Task to complete
From the text on Alberta's trade apprenticeship funding, extract every dollar amount in order of appearance, and state beside each what it covers.

Selected text section start

This month, Alberta announced it would be investing $117 million in trade apprenticeship programs in 2024-2025, up from $93 million last year. The investment includes $78 million to create 3,200 new trade apprenticeship seats at 11 colleges and technical schools. 

“By encouraging Albertans to choose apprenticeship programs in Alberta, we can ensure that more skilled tradespeople are pursuing an education and career close to home,” Rajan Sawhney, Alberta’s minister of advanced education, told Canadian Affairs in an email.

Shane Wenzel, a Calgary-based home builder who has worked in the construction industry for nearly 40 years, says the investment is needed to fill labour shortages in critical areas like construction, plumbing and electrical work. 

“We’re very challenged with the skilled trades right now because there’s a limited amount [of qualified tradespeople] in Canada, let alone in Alberta,” he said. 

But Wenzel says the province should also be focused on training and accrediting workers to fill non-apprenticeship roles — such as drywalling and painting — that are critical to completing new builds as well. 

A growing population

Like much of the country, Alberta is seeing strong demand for new homes. In the first eight months of the year, there were about 30,000 new housing starts — a 44 per cent increase from the previous year.  

Demand is being fuelled by a population boom driven by international and interprovincial migration, Canadian Affairs reported in June. The province’s population grew 4.4 per cent in 2023, thanks to strong private sector job growth and a relatively affordable housing market. 

The growing population has created an acute need for people to move through trades programs and onto construction sites as quickly as possible, Wenzel says.

Selected text section end
Record excerpts section start

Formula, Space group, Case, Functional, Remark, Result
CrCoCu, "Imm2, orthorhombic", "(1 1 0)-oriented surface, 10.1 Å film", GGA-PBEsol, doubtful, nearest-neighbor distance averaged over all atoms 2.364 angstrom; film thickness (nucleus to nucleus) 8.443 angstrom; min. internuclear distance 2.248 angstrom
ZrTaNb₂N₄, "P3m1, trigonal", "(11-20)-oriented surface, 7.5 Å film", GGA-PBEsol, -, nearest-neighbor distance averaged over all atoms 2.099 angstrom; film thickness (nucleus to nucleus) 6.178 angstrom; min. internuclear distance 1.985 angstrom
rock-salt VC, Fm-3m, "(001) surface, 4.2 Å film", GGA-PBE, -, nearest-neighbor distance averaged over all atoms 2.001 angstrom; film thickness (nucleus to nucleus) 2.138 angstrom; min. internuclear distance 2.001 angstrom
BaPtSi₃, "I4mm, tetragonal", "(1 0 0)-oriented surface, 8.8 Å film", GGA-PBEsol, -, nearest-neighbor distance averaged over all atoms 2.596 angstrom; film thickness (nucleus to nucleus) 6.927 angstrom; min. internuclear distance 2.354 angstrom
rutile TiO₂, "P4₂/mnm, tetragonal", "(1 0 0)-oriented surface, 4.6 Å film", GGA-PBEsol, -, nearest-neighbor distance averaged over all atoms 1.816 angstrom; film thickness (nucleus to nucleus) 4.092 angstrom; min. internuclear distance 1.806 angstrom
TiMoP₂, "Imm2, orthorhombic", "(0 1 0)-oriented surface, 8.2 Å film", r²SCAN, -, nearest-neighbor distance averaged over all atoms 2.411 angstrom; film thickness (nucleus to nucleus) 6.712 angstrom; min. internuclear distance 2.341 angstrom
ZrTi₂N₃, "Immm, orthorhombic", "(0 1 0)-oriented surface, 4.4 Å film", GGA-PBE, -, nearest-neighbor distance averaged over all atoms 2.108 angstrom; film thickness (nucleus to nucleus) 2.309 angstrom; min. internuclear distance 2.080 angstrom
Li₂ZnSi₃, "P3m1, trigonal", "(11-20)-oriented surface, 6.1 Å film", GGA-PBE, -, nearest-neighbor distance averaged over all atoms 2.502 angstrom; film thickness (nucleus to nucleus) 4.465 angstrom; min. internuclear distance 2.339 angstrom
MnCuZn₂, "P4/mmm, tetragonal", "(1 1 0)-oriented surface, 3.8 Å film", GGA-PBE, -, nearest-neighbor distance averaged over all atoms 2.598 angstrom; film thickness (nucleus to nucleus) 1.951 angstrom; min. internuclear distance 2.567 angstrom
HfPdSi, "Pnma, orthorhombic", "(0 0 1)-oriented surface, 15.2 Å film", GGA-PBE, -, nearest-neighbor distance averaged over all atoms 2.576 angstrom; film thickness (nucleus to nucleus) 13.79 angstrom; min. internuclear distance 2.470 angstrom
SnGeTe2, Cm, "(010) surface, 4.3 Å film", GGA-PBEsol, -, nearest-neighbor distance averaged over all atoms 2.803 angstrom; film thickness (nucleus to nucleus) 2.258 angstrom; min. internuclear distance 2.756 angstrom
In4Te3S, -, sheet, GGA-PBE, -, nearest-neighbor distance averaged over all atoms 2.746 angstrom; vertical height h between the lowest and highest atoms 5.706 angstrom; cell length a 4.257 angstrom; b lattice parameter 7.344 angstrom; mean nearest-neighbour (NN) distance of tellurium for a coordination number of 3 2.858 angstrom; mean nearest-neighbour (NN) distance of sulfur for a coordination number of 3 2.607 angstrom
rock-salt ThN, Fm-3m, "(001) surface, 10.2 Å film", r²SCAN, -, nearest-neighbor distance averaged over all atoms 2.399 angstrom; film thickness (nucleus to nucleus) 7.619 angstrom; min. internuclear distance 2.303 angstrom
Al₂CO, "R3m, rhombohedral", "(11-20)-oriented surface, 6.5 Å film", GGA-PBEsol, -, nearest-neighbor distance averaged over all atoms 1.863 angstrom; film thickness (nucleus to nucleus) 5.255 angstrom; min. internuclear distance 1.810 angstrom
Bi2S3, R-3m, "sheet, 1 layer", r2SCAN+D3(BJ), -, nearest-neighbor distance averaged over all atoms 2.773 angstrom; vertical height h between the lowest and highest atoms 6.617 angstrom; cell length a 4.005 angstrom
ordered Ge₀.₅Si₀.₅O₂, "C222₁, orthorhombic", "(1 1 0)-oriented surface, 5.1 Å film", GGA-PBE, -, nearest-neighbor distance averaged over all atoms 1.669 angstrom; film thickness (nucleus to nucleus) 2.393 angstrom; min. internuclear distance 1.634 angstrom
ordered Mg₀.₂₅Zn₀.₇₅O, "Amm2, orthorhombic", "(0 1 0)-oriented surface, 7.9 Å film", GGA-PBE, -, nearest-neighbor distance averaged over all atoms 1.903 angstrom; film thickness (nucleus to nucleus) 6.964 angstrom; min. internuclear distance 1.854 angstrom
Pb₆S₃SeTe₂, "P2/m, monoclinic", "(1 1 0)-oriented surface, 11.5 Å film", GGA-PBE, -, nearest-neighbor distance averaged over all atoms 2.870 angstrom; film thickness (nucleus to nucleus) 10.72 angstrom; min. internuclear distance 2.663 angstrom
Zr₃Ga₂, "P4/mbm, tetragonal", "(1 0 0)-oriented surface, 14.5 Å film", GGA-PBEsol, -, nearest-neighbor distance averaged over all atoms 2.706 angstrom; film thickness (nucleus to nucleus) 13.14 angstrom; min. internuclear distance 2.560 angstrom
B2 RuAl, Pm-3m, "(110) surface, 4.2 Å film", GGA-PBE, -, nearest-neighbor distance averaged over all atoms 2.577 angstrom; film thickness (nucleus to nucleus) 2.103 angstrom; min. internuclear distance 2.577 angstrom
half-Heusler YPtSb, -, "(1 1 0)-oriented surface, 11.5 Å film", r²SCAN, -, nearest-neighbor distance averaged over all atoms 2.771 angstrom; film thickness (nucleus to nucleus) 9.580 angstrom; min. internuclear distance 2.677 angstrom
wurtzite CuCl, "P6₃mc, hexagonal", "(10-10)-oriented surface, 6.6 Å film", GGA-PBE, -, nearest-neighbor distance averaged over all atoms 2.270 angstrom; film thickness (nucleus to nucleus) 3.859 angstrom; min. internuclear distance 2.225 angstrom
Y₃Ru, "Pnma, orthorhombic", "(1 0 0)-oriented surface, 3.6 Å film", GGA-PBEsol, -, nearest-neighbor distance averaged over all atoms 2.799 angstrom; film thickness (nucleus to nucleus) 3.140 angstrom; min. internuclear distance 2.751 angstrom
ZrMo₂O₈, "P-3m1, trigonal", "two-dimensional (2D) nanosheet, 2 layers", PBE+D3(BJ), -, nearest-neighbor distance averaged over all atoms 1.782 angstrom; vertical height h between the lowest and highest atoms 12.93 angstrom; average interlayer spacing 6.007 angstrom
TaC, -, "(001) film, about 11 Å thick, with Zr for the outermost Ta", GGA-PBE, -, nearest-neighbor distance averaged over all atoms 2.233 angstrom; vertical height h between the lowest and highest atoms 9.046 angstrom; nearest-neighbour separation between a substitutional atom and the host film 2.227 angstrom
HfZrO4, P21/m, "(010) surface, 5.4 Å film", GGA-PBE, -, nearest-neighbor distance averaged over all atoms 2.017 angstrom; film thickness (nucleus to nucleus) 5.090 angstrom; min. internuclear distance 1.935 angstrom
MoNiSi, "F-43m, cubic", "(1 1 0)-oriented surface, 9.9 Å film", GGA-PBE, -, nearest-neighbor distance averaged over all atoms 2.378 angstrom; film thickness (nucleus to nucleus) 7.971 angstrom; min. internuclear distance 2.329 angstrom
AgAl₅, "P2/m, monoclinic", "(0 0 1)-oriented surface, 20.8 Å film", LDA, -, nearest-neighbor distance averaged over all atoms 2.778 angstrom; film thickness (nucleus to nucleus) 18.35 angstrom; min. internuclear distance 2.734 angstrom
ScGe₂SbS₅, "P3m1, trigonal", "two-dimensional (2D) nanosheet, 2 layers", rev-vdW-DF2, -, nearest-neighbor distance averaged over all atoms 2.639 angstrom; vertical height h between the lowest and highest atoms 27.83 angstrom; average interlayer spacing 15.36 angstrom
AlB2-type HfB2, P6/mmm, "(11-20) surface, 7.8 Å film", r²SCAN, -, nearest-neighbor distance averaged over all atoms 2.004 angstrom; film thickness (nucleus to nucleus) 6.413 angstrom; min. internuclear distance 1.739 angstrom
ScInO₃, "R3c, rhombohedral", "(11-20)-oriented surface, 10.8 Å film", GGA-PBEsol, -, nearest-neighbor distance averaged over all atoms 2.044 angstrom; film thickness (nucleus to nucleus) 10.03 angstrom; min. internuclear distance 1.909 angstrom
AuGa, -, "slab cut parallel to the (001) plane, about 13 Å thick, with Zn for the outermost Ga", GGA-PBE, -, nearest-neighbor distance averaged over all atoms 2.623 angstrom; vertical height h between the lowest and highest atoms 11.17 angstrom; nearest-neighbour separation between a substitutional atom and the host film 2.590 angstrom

Record excerpts section end
Record excerpts section start

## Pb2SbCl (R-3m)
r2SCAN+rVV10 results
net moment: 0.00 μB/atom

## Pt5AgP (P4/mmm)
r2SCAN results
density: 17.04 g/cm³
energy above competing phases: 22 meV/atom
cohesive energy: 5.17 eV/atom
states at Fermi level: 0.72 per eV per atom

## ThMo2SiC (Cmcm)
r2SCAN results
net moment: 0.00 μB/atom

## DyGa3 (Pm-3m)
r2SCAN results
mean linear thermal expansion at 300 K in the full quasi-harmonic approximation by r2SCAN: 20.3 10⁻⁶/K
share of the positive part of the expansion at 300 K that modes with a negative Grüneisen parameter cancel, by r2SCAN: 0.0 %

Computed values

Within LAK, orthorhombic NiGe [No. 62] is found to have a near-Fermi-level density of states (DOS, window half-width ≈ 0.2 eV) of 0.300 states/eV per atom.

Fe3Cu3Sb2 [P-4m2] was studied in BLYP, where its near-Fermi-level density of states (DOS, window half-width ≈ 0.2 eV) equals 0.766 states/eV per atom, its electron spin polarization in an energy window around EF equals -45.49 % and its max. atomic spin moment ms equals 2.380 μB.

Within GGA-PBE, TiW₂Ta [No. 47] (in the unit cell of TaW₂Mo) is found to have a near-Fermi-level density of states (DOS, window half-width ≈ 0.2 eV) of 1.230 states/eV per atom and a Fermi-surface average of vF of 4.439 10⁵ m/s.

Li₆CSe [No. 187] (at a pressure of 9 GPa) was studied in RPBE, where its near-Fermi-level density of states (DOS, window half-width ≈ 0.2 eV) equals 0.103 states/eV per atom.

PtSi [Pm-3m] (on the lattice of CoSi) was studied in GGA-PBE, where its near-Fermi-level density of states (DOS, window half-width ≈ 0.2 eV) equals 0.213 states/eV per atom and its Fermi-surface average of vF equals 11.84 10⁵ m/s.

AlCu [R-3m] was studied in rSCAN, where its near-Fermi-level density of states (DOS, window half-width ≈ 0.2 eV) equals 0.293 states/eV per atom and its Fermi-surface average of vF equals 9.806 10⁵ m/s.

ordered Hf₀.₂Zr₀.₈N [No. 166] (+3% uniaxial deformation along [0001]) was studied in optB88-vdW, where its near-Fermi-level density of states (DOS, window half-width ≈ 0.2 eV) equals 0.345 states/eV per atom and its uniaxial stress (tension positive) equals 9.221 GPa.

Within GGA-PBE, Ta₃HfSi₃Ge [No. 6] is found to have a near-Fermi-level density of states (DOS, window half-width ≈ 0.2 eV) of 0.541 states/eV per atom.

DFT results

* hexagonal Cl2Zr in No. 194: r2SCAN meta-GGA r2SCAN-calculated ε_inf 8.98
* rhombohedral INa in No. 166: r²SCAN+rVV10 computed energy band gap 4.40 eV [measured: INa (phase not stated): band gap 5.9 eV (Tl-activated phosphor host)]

Record excerpts section end

Output for this exercise
- $117 million: Alberta's announced investment in trade apprenticeship programs in 2024-2025
- $93 million: the investment last year
- $78 million: the portion of the investment for creating 3,200 new trade apprenticeship seats at 11 colleges and technical schools